I feel like there's this transition going on within me...

before, I was a hound. I wanted have sex with women I wasn't even attracted to. It was like Quagmire from Family guy "hello breast, legs, and ass." heh
I'd put her on a pedestal while made myself the jester trying to impress her ass. And... the thing is...

I'd though that was normal, that's this how guys meet women and go on dates and win their hearts. man you kidding me. I use think that If i make myself look like a foolish man that she's on a pedestal that she eventually love me because I made myself look so foolish... just for her, she'd laugh at my expense. WOW! good thinking huh?

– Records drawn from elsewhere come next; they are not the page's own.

Estimates, from a fitted model

# ML-estimated ε_0; ML-estimated fundamental gap [electronvolts]
Li2Yb8O13 = 17.6 4.2
Ba2ErAs0.1Nb0.9Ce0.018O6.04 = 34.4 3.7
Ca3CoSi3C4N12 = 8.8 3.5
MnCl = 8.1 3.0
trigonal CaNiCr2O8 [P-3m1] = 8.1 1.6
ScCd2TaSe6 = 24.2 1.1
Tb3PIr2O10 = 12.8 2.4
MnS0.06O1.94 = 16.2 1.5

Estimates, from a fitted model

# ML-estimated formation enthalpy [eV/atom]; ML-estimated volume per atom [Å³]
BaURuO6 is -2.68 15.12
K4UO5 is -2.53 18.04
U0.36Ti2.64O6 is -3.33 11.12
Th5P3 is -1.27 25.1
UGe is -0.50 22.8
NpMg3 [Fm-3m] is -0.03 23.8
Cs4SrU3O12 is -3.05 18.36
PaBi is -0.49 29.2
Np2S5 [C2/c] is -1.54 21.0
Pu0.99Am0.01O2 is -3.67 13.04
UTa5Ga4Si4 is -0.48 16.30
Cs8SrUTe2O14 is -2.19 21.5
ThAu2Se5 is -0.75 24.6
Cs2NaPuN6 is -0.38 19.70
U5Si3 [P4/ncc] is -0.38 20.9
I5Pa is -1.01 43.4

formula & symmetry & theory & r2SCAN-calculated gap in the absence of spin-orbit effects [eV] \\
\hline
BaSr3Sn4O12 & Pm-3m & ML-DFT (r2SCAN) & 2.1 \\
Estimates from a network trained on simulations for real and hypothetical materials (not simulated directly)

Q: What does ML-DFT (r2SCAN) give for Na2PdS2 (space group Cmc2_1)?
A: The strongest infrared line wavenumber is 303 cm^-1.

Q: What does ML-DFT (r2SCAN) give for NiCd2F6 (space group P2_1/c)?
A: The strongest infrared line wavenumber is 371 cm^-1.

Q: What does ML-DFT (r2SCAN) give for Ba3SnC3 (space group P6_3/m)?
A: The strongest infrared line wavenumber is 1055 cm^-1.

Task: estimate the ML-DFT (r2SCAN) result for Na4UO5 (space group P-1).
Answer: strongest infrared line wavenumber 485 cm^-1

Q: What does ML-DFT (r2SCAN) give for Ca2AlSbO6 (space group P2_1/c)?
A: The strongest infrared line wavenumber is 437 cm^-1.

Q: What does ML-r2SCAN and HSE06 give for Sr5TiFe2Ir2S6O8 (space group Pnma)?
A: The strongest infrared line wavenumber is 544 cm^-1.

Task: estimate the ML-r2SCAN and HSE06 result for SrHo2Al2O7 (space group I4/mmm).
Answer: strongest infrared line wavenumber 413 cm^-1

Task: estimate the ML-DFT (r2SCAN) result for BiOF (space group Pnma).
Answer: strongest infrared line wavenumber 157 cm^-1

# Output of a DFT surrogate for possibly hypothetical materials (not simulated directly)

Calculations on HfNbCAs [P63mc] with ML-r2SCAN yield a sunlight absorbed by an opaque piece of 45.7 %. Calculations on VRhSi [P-62m] with ML-r2SCAN yield a sunlight absorbed by an opaque piece of 43.7 %. Calculations on CaBeAs2 [Fmm2] with ML-r2SCAN yield a sunlight absorbed by an opaque piece of 59.5 %. With ML-r2SCAN, we obtain for Pt3Al7 [Cmm2] a sunlight absorbed by an opaque piece of 42.4 %.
# Values estimated by a neural network for known or invented materials (not simulated directly)

Calculations on Se<sub>0.46</sub>As<sub>0.35</sub>Sb<sub>0.19</sub> glass with ML-r2SCAN+rVV10 (remark: a learned potential made the glass) yield an E of 18 GPa. With ML-r2SCAN+rVV10, we obtain for an AgYTe<sub>2</sub> (101) (P-42<sub>1</sub>m)/LiCl (100) (Fm-3m) junction (remark: this method failed a lab check) an interfacial work of separation of 0.2 J/m^2. Calculations on Nb<sub>i</sub> migration in AlNb<sub>3</sub>O<sub>6</sub> [P1] (ion charge: 3, path: the easiest) with ML-HSE06 on a learned potential's paths yield a migration barrier of 1.3 eV. With ML-HSE06 hybrid DFT, we obtain for Y<sub>6</sub>InSi<sub>2</sub>Se<sub>3</sub> [C2/m] an E<sub>f</sub> of -1.4 eV per atom.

Surrogate-model predictions for known or invented materials.

Crystal & Space group & System & Method & Remark & Formation energy in the 0 charge state with the Fermi level at the valence band maximum [eV] \\
\hline
gallium monoarsenide (GaAs) & P6_3mc, No. 186 & Te_As defect, defect formation energy minimized over growth conditions & ML-r2SCAN with HSE06 band edges & further charges may be stable & 1.23 \\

Well for a while now, for a long while, I've been in some weird gray zone and I'd don't really know what's up with it.

I'm not a hound anymore and I'm so glad about that, I only want women that I'm really genuinely attracted too. I don't go out for the main purpose of looking for some ass. I go out for me first. To have fun, etc.

It's a new thing, leaving the old habits, realizing they aint worth shit, they don't work at all. Leaving the old habits and looking for new habits, being in that gray zone, I felt I needed a new way to be with women. And it's was all on me. I had to give myself DIRECTION. I PAINTED MY OWN WORLD. I MAKE THINGS AS I'D LIKE THEM TO BE. It's MY LIFE.

I'm walking in an open plaza, a mall, a street, downtown... where women are around, they can feel me, A Man of direction, A Man who knows his shit. And Knows how to get them where they really want to be. Now it's up to me to do it. To Take Action.